Usage example (from dedup.py):
from dag_utils import auto_skip
simrel = auto_skip(generate_spark_operator(
task_id='CreateSimRel', ...
))
Deep Dictionary Merge
merge_dicts(*dicts)— recursively merges multiple dicts with first-dict-wins semantics. Used everywhere to layer caller-specific Spark config on top of environment defaults.
Chaining Helpers
chain_sequence(*tasks)— a flexible version of Airflow'schain(). Accepts a mix of single tasks and lists (fan-out / fan-in).
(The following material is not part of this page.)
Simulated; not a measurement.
{"material": "amorphous DyInO₃ on Si", "family": "amorphous insulators on silicon, germanium and other cubic channels", "design": {"channel": "Si", "host": "In", "guest": "Dy", "share": 0.5, "nitrogen": 0}, "what": "one periodic stack of amorphous DyInO₃ and Si(001), with two interfaces", "formula": "Dy23In23O85Si88", "method": "A stack is periodic, with two abrupt interfaces on Si(001), and has no native oxide, interlayer, hydrogen or fixed charge. The insulator has just enough extra anions to take the electrons of the faces' cut bonds. The insulator was melted and quenched between the faces by the learned potential PET-MAD, with every mass set to 25 u, under restraints that keep the channel whole, its back bonds free of anions, the anions apart and the film unpolarised. Then r²SCAN relaxed it for up to about eight steps at one k-point, with the channel's inner planes held, and lined up the two sides by the potentials at their atoms. The insulator's edges are medians over 6 cells of the glass alone, which PET-MAD quenched and r²SCAN relaxed. They are from PBE0 with 1/ε∞ of exact exchange, in one snapshot of PET-MAD's zero-point and 300 K vibrations. The channel's edges are HSE06's at r²SCAN's lattice, with the valence edge raised as spin–orbit coupling raises r²SCAN's. The code is our DFT code, but for the channel's lattice and spin–orbit shift and the glass's ε∞, which are VASP's.", "check_against_measurements": {"summary": "This method failed its check, against internal photoemission from one group on 12 channels and photoemission from seven groups on silicon. Between channels, a change in the insulator's conduction edge over the channel's valence edge was 0.68 eV off (root mean square), where 0.5 was allowed and predicting no change gives 0.70. A change of insulator was 0.69 eV off for electrons, against 0.64, and 0.87 for holes, against 0.92. Without silica, both were about twice as far off as predicting no change. Against internal photoemission, the conduction edges of insulators other than silica lay 0.5 eV too low on silicon, on average, and 0.5 eV too high on germanium. Barriers for holes were 0.7 eV too high on average, and Al₂O₃'s and HfO₂'s on silicon 0.9 to 2.3 eV too high. Nine of the alloy channels weren't compared, SiGe among them. The channel's gap, which the barrier for electrons subtracts, is unchecked, as are the density, the permittivity and the bonds.", "properties": {}}, "known_limit": "Where our DFT code holds a lanthanide's 4f shell in the core, it uses pslibrary's PAW files with an added f projector. That projector was set by agreement with VASP, so a repeat in VASP isn't wholly independent.", "caveats": ["The potential feels no long-range field, and it sets where the ions near the interface end up, and so the interface's dipole. Melting eight pairs again in r²SCAN moved their mean barriers by up to 0.7 eV, and the standard errors leave that out.", "A stack has a gap if r²SCAN gives it over 0.3 eV at its one k-point. The others are averaged in, and the mean is unsound if they are the majority.", "The learned potential treated Dy as Y. DFT has Dy with its 4f shell in the core, so the edges leave out any 4f levels.", "By our own rule, a cell is partly crystallised if its cations' strongest Bragg peak is over half a perfect crystal's. Glassy ones have 0.15 to 0.4 of it, and some lie between.", "The hybrid's gaps of these glasses can miss those of real films by about 2 eV either way. Silica's is 9.9 eV against a measured 8.9 (Afanas'ev and Stesmans, 2000)."], "against_photoemission": "This very pair wasn't compared. This design may miss by another amount.", "this_stack": {"electron_barrier_ev": 0.019, "hole_barrier_ev": 2.7, "r2scan_gap_at_one_k_point_ev": 0.267}, "mean_of_all_stacks": {"electron_barrier_ev": -0.153, "hole_barrier_ev": 2.871, "percent_with_a_gap": 60.0}, "partly_crystallised": false, "strongest_bragg_peak_of_the_cations": 0.243, "mean_atom_of_the_channel_faces": {"bonds_to_insulator_anions": 2.062, "bonds_to_insulator_cations": 0.0, "bonds_along_the_face": 0.0, "share_with_under_four_bonds": 0.0}, "largest_force_left_ev_angstrom": 0.045, "quench_ps": 13.8, "structure_from_learned_potential": {"lattice_angstrom": [[10.88, 0.0, 0.0], [0.0, 10.88, 0.0], [0.0, 0.0, 32.322]], "sites_fractional": [["Si", 0.9682, 0.9909, 0.4278], ["Si", 0.2656, 0.2637, 0.416], ["Si", 0.0295, 0.5069, 0.4196], ["Si", 0.2329, 0.7191, 0.4254], ["Si", 0.5151, 0.0221, 0.4283], ["Si", 0.723, 0.2334, 0.4214], ["Si", 0.4689, 0.4726, 0.4218], ["Si", 0.7581, 0.7787, 0.4274], ["Si", 0.1304, 0.3759, 0.3737], ["Si", 0.3786, 0.1193, 0.379], ["Si", 0.1227, 0.8768, 0.3864], ["Si", 0.3702, 0.6206, 0.3783], ["Si", 0.6181, 0.3746, 0.3788], ["Si", 0.8722, 0.1283, 0.3803], ["Si", 0.6179, 0.877, 0.3821], ["Si", 0.8702, 0.624, 0.3853], ["Si", 0.9981, 0.2481, 0.3367], ["Si", 0.2463, 0.9955, 0.3394], ["Si", 0.9979, 0.7509, 0.3407], ["Si", 0.2523, 0.502, 0.3338], ["Si", 0.4991, 0.2472, 0.3362], ["Si", 0.7476, 0.9991, 0.3381], ["Si", 0.499, 0.749, 0.3384], ["Si", 0.7492, 0.5018, 0.3391], ["Si", 0.125, 0.125, 0.2945], ["Si", 0.375, 0.375, 0.2945], ["Si", 0.125, 0.625, 0.2945], ["Si", 0.375, 0.875, 0.2945], ["Si", 0.625, 0.125, 0.2945], ["Si", 0.875, 0.375, 0.2945], ["Si", 0.625, 0.625, 0.2945], ["Si", 0.875, 0.875, 0.2945], ["Si", 0.0, 0.0, 0.2524], ["Si", 0.25, 0.25, 0.2524], ["Si", 0.0, 0.5, 0.2524], ["Si", 0.25, 0.75, 0.2524], ["Si", 0.5, 0.0, 0.2524], ["Si", 0.75, 0.25, 0.2524], ["Si", 0.5, 0.5, 0.2524], ["Si", 0.75, 0.75, 0.2524], ["Si", 0.125, 0.375, 0.2104], ["Si", 0.375, 0.125, 0.2104], ["Si", 0.125, 0.875, 0.2104], ["Si", 0.375, 0.625, 0.2104], ["Si", 0.625, 0.375, 0.2104], ["Si", 0.875, 0.125, 0.2104], ["Si", 0.625, 0.875, 0.2104], ["Si", 0.875, 0.625, 0.2104], ["Si", 0.0, 0.25, 0.1683], ["Si", 0.25, 0.0, 0.1683], ["Si", 0.0, 0.75, 0.1683], ["Si", 0.25, 0.5, 0.1683], ["Si", 0.5, 0.25, 0.1683], ["Si", 0.75, 0.0, 0.1683], ["Si", 0.5, 0.75, 0.1683], ["Si", 0.75, 0.5, 0.1683], ["Si", 0.125, 0.125, 0.1262], ["Si", 0.375, 0.375, 0.1262], ["Si", 0.125, 0.625, 0.1262], ["Si", 0.375, 0.875, 0.1262], ["Si", 0.625, 0.125, 0.1262], ["Si", 0.875, 0.375, 0.1262], ["Si", 0.625, 0.625, 0.1262], ["Si", 0.875, 0.875, 0.1262], ["Si", 0.0049, 0.9969, 0.0836], ["Si", 0.2491, 0.2507, 0.0827], ["Si", 0.0036, 0.4988, 0.082], ["Si", 0.2478, 0.754, 0.0832], ["Si", 0.4989, 0.0013, 0.0813], ["Si", 0.7498, 0.2509, 0.0847], ["Si", 0.5011, 0.4996, 0.0864], ["Si", 0.7524, 0.7513, 0.0822], ["Si", 0.126, 0.3739, 0.0375], ["Si", 0.3748, 0.1305, 0.0386], ["Si", 0.1234, 0.8719, 0.0386], ["Si", 0.3787, 0.6237, 0.0449], ["Si", 0.6236, 0.3768, 0.0441], ["Si", 0.8811, 0.1318, 0.0438], ["Si", 0.626, 0.8771, 0.0382], ["Si", 0.8848, 0.6278, 0.0396], ["Si", 0.0165, 0.2277, 0.9951], ["Si", 0.2294, 0.024, 0.9964], ["Si", 0.9626, 0.7622, 0.9851], ["Si", 0.2792, 0.484, 0.0008], ["Si", 0.4856, 0.2786, 0.9981], ["Si", 0.7756, 0.9954, 0.0013], ["Si", 0.5241, 0.7163, 0.0011], ["Si", 0.7352, 0.5149, 0.0029], ["Dy", 0.6933, 0.0982, 0.8459], ["O", 0.3055, 0.7468, 0.4669], ["In", 0.75, 0.2509, 0.9459], ["O", 0.4631, 0.7407, 0.9557], ["Dy", 0.9376, 0.4084, 0.5914], ["O", 0.8604, 0.7072, 0.9491], ["O", 0.2877, 0.982, 0.9526], ["O", 0.3654, 0.366, 0.4334], ["O", 0.9926, 0.2491, 0.8078], ["O", 0.6081, 0.6444, 0.5496], ["O", 0.404, 0.2854, 0.7736], ["Dy", 0.8945, 0.1127, 0.6578], ["O", 0.1672, 0.7453, 0.7998], ["Dy", 0.636, 0.8909, 0.5279], ["O", 0.3174, 0.5162, 0.543], ["O", 0.1225, 0.6179, 0.434], ["O", 0.1521, 0.413, 0.6025], ["In", 0.6078, 0.9868, 0.6626], ["In", 0.6494, 0.5249, 0.6001], ["O", 0.9103, 0.5145, 0.7676], ["O", 0.0638, 0.7993, 0.9493], ["In", 0.2695, 0.4425, 0.7364], ["O", 0.7016, 0.6025, 0.8801], ["O", 0.8363, 0.5908, 0.5957], ["In", 0.5686, 0.7616, 0.9011], ["O", 0.7836, 0.9374, 0.6794], ["Dy", 0.7409, 0.7656, 0.8275], ["O", 0.7421, 0.962, 0.8008], ["O", 0.1962, 0.9001, 0.8717], ["O", 0.826, 0.8125, 0.5458], ["O", 0.7789, 0.4461, 0.9597], ["O", 0.0917, 0.7309, 0.6084], ["O", 0.4565, 0.867, 0.6694], ["O", 0.6382, 0.6165, 0.6615], ["O", 0.5173, 0.5354, 0.4629], ["O", 0.5106, 0.4001, 0.6112], ["O", 0.3057, 0.9668, 0.6024], ["O", 0.9795, 0.0523, 0.4738], ["O", 0.9526, 0.3025, 0.6462], ["Dy", 0.4311, 0.6463, 0.5101], ["O", 0.1549, 0.2923, 0.7213], ["O", 0.3317, 0.2333, 0.6431], ["O", 0.2507, 0.2087, 0.5342], ["O", 0.4462, 0.4301, 0.7057], ["In", 0.3303, 0.7703, 0.8386], ["O", 0.0238, 0.9439, 0.772], ["O", 0.6856, 0.2757, 0.8015], ["O", 0.2007, 0.2981, 0.8855], ["O", 0.7605, 0.0535, 0.9543], ["In", 0.2135, 0.5928, 0.5893], ["O", 0.1897, 0.8373, 0.6868], ["O", 0.8699, 0.878,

When a list appears, all items in the list run in parallel; internal sequences within a list are chained automatically.
Shared Constants
| Constant | Purpose |
|---|---|
BUILD_PHASES |
Maps human-readable phase names ("raw", "dedup", "enriched", ...) to directory prefixes used on the filesystem. |
GRAPH_ENTITIES |
Ordered list of all graph entity types (publication, dataset, software, ...). |
GRAPH_ENTITIES_CLASS_NAMES |
Maps entity names to their fully-qualified Java class names. |
get_fs_prefix() |
Returns the base filesystem path from the default_fs Airflow Variable. |
get_dhp_jar() |
Returns the path to the DHP shaded jar (from default_jar Variable, or a default). |